After the increasing silliness of the Batman movies and the liberties that were taken with the basic premise of the cinematic Judge Dredd, comics fans waited with bated breath for this, the latest big-screen adaptation of a major comic-book series, half-expecting to be disappointed. Fortunately, The Usual Suspects director Bryan Singer has managed to combine the essential action and spectacle with a coherent story.

The movie opens with the poignant origins of two of its principal characters, separated by a generation in time. In the first instance, a young mutant exhibits his magnetic powers as the result of Nazi oppression; in the second, a teenage girl (Anna Paquin) discovers to her horror that she may never again experience physical contact with another human being for fear of fatally draining their life energy. These scenes establish the mutants as potentially deadly, but also as innocent and sympathetic victims of fate. Ironically, the seemingly more dangerous mutant, Rogue, ultimately joins the good guys, while the young boy grows up to become the villainous Magneto (Ian McKellen). Both sides of the prejudice - Senator Robert Kelly (Bruce Davison) with his fear of the unlike, and Magneto with his disdain for the comparative weaklings who seek to denigrate his kind - are all too believable. Only Professor Xavier (Patrick Stewart) and his team of X-Men offer a chance to reconcile the hatred.
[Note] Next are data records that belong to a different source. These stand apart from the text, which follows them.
{"formula": "interface of InGaAs (37.5% In) with Al₀.₇₅Ga₀.₂₅As₀.₂₅Sb₀.₇₅ (substrate: In₀.₉₃₇₅Al₀.₀₆₂₅As(001))", "xc": "ML-HSE06+SOC", "remark": "this method failed a lab check", "conduction band offset ΔEc (positive if lower in the first layer) [eV]": 1.19}
{"formula": "In0.625Ga0.375As0.9375P0.0625/In0.75Al0.25As0.625P0.375 on InAs(001)", "xc": "ML-HSE06+SOC", "remark": "this method failed a lab check", "conduction band offset ΔEc (positive if lower in the first layer) [eV]": 0.43}
{"formula": "MgSe/In0.1875Ga0.8125Sb on InP(110)", "xc": "ML-HSE06+SOC", "remark": "this method failed a lab check", "conduction band offset ΔEc (positive if lower in the first layer) [eV]": -0.34}
{"formula": "interface of gallium antimonide with Al₀.₆₈₇₅Ga₀.₃₁₂₅As₀.₂₅Sb₀.₇₅ (substrate: InP(001))", "xc": "ML-HSE06+SOC", "remark": "this method failed a lab check", "conduction band offset ΔEc (positive if lower in the first layer) [eV]": 0.05}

ML-r2SCAN predicts that Fe2Ni6Te3Rh21 (Im-3m) has a predicted band gap of 0.00 eV.

ML-r2SCAN gives Ba3LaRuO6 (R-3c) a predicted band gap of 0.42 eV.

ML-r2SCAN predicts that NaScSn2 (R32) has a bulk modulus of 40.4 GPa.

ML-HSE06 on a learned potential's paths predicts that migration of the Ag vacancy in Ag3SbS4 (I-42m) (ion charge: 1, path: the easiest) has a migration barrier of 0.39 eV.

| Formula | Symmetry | System | Method | Remark | Result |
|---|---|---|---|---|---|
| BaSiN₂(010) [Cmce] with a Si₃N₄(101̄0) [P31c] overlayer | - | - | ML-r2SCAN+rVV10 | this method failed a lab check | ideal work of separation (W_sep) 1.96 J/m^2 |
| Ca₄Ge₄S₉O₃ | I4̄m2 | - | ML-DFT (r2SCAN) | - | static dielectric constant ε0 10.6 |
| Hf3V6InC5 | P2221 | (131) surface | ML-DFT (r2SCAN) | - | workfunction 3.85 eV |
| V₃Pt/CdSe(0001) stack | - | - | ML-DFT (r2SCAN) | - | interface energy 0.93 J/m^2 |
| cesium cadmium tin telluride Cs₂CdSnTe₄ | I4̄2m | (110) slab | an ML model of the study of adsorption in HSE06 (starting from r2SCAN's structures) | - | Ead of S using HSE06 0.41 eV |
| Sc5CoRh4 | P4/mmm | - | ML-DFT (r2SCAN) | - | K0 139 GPa |
| GdSb5MnGe5Te15 | Cm | - | ML-r2SCAN+rVV10 | - | estimated energy band gap 0.63 eV |
| amorphous In47Sn30Ga23 oxide | - | - | ML-r2SCAN+rVV10 | a learned potential made the glass | energy of formation from the elements -1.82 eV atom⁻¹ |
| In₀.₁₂₅Al₀.₃₁₂₅Ga₀.₅₆₂₅Sb–AlAs₀.₄₃₇₅P₀.₃₁₂₅Sb₀.₂₅ heterointerface grown on InP(001) | - | - | ML-HSE06 + SOC | this method failed a lab check | conduction band step from In₀.₁₂₅Al₀.₃₁₂₅Ga₀.₅₆₂₅Sb to AlAs₀.₄₃₇₅P₀.₃₁₂₅Sb₀.₂₅ -0.37 eV |
| titanium tantalum tin oxide Ti₁₃Ta₈Sn₃O₃ | R3̄m | (101̄4) slab | ML-DFT (r2SCAN) | - | E_surf 2.11 J/m^2 |
| Al(001) in contact with SrO-ended SrTiO₃(001) | - | - | ML-r2SCAN+rVV10 with HSE06 band edges | - | Schottky barrier height for electrons 0.09 eV |
| Y₂Cu₁₆Zn intermetallic | R3m | (0001) slab | ML-DFT (r2SCAN) | - | E_surf 1.49 J/m^2 |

Approximate values from a learned model for known or invented materials:

With ML-DFT (r2SCAN), we obtain for NaLiNb2Te4 (C2/m) a mean sound velocity v$_m$ of 2.42 km s⁻¹. With ML-DFT (r2SCAN), we obtain for DyPaNi2B8 (Pmc21) a N(E$_F$) of 0.390 per eV per atom.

compound, space group, theory, estimated band gap [eV]
CoTe7Se8Cl32, "P1, #1", ML-HSEsol, 1.5
Ce3Hf2P10O35, "P2_12_12_1, #19", ML-HSE06 hybrid DFT, 1.4
Na3Sr2EuSb2As, "Amm2, #38", ML-HSE06 hybrid DFT, 1.2
YBi2O4, "I4_1/acd, #142", ML-HSE06 hybrid DFT, 0.0
Ca2MnRhO6, "P2_1/m, #11", ML-HSE06 hybrid DFT, 0.2
Cu2GaBS4, "I-42m, #121", ML-HSE06 hybrid DFT, 2.3
Cs9MgSc4O13, "C2/c, #15", ML-HSE06 hybrid DFT, 1.3
Sn12Ni13NO3RuSi, "P-1, #2", ML-HSE06 hybrid DFT, 0.0
Zn3Co3Te16F2, "P-1, #2", ML-HSE06 hybrid DFT, 0.2
NaSrBO3, P21/c, ML-G0W0 with spin-orbit coupling, 7.0
Na8Pd4TeSe7, "Pm, #6", ML-HSE06 hybrid DFT, 1.3
Ge2Te5Pb8S5, "P-1, #2", ML-HSE06 hybrid DFT, 0.9
Gd3CuSiS7, "P-1, #2", ML-HSE06 hybrid DFT, 2.7
NaBiSeO4(SO4), "I-4, #82", ML-HSE06 hybrid DFT, 5.0
BiAg2SbS4, P-62c, ML-HSE06 hybrid DFT, 1.1
Gd6ScIn17O36, "R-3, #148", ML-HSE06 hybrid DFT, 3.5
Fr2LiFeH6, P-3m1, ML-HSE06 hybrid DFT, 3.2
Mg3(AsO4)2·8H2O, C2/m, ML-GW (G0W0 from r²SCAN), 8.0
TlBaTaReO6, "F-43m, #216", ML-HSE06 hybrid DFT, 0.3
Ga6GeAs4Se5, "C2, #5", ML-HSE06 hybrid DFT, 1.4
AcCuO4, "Cmc2_1, #36", ML-HSE06 hybrid DFT, 1.8
RbIn3Sb4, C222, ML-HSE06 hybrid DFT, 0.6
Li3SnF7, "Imma, #74", ML-HSE06 hybrid DFT, 7.3
Na2ZnC4, "C2/m, #12", ML-HSE06 hybrid DFT, 2.9
Si4O9(OH), Aem2, ML-HSE06 hybrid DFT, 5.7
Y8GeSi3Se4, "R-3m, #166", ML-HSE06 hybrid DFT, 0.0
BaAuSe3, P21/m, ML-HSE06 hybrid DFT, 0.0
KLu2RbS4, Cmcm, an ML model of an optimally tuned hybrid with spin-orbit coupling, 3.6
KAuCO3, "Ibca, #73", ML-HSE06 hybrid DFT, 3.3
TlCrPb2Br4F4, "C2, #5", ML-HSE06 hybrid DFT, 3.1
Y4CoRuO4, C2/m, ML-HSE06 hybrid DFT, 0.0
GeSi4, I41/a, ML-HSE06 hybrid DFT, 1.1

As the respective leaders of the bad guys and the good, McKellen and Stewart balance each other perfectly in terms of charm, eloquence of argument and strength of performance - one is very much the darker half of the other. Inevitably, the ghost of Captain Picard will never die, and so when Stewart dons the Professor's brain-boosting headgear, one almost expects him to declare, "I am Locutus of Borg. Resistance is futile!" However, there is never any sense that he or McKellen is treating this action movie as any less deserving of their professionalism than a Shakespearean stage production.

The rest of the cast don't exactly slack off either, with Hugh Jackman proving particularly impressive as Wolverine. Only Halle Berry, playing Storm, comes across as a bit wooden, but then few actors could have got away with that awfully duff line, "Do you know what happens to a toad when it's struck by lightning? The same thing that happens to everything else!" In terms of those all-important visual thrills, we are treated to cool computerised effects, such as Magneto's fragmented metal bridge, and spectacularly choreographed fight scenes a-plenty. Special mention must go to the "costume" that is (almost) worn by Rebecca Romijn-Stamos as Mystique. Rapid editing and minimal screen time (possibly in order to meet the requirements of the 12 certificate) ensure that this risqué conception really does create a mystique as far as heterosexual male viewers are concerned. All will surely ask themselves at some point during the movie, "Is she naked or what?"

Leaving certain questions about Wolverine's origins unanswered for now, the movie offers plenty of opportunity for a sequel that will develop, rather than merely rehash, the ideas of its predecessor. This is a good thing, because any follow-up to this, the best comics-based movie since Tim Burton's Batman and the finest script for such a film since Superman II, will have a lot to live up to.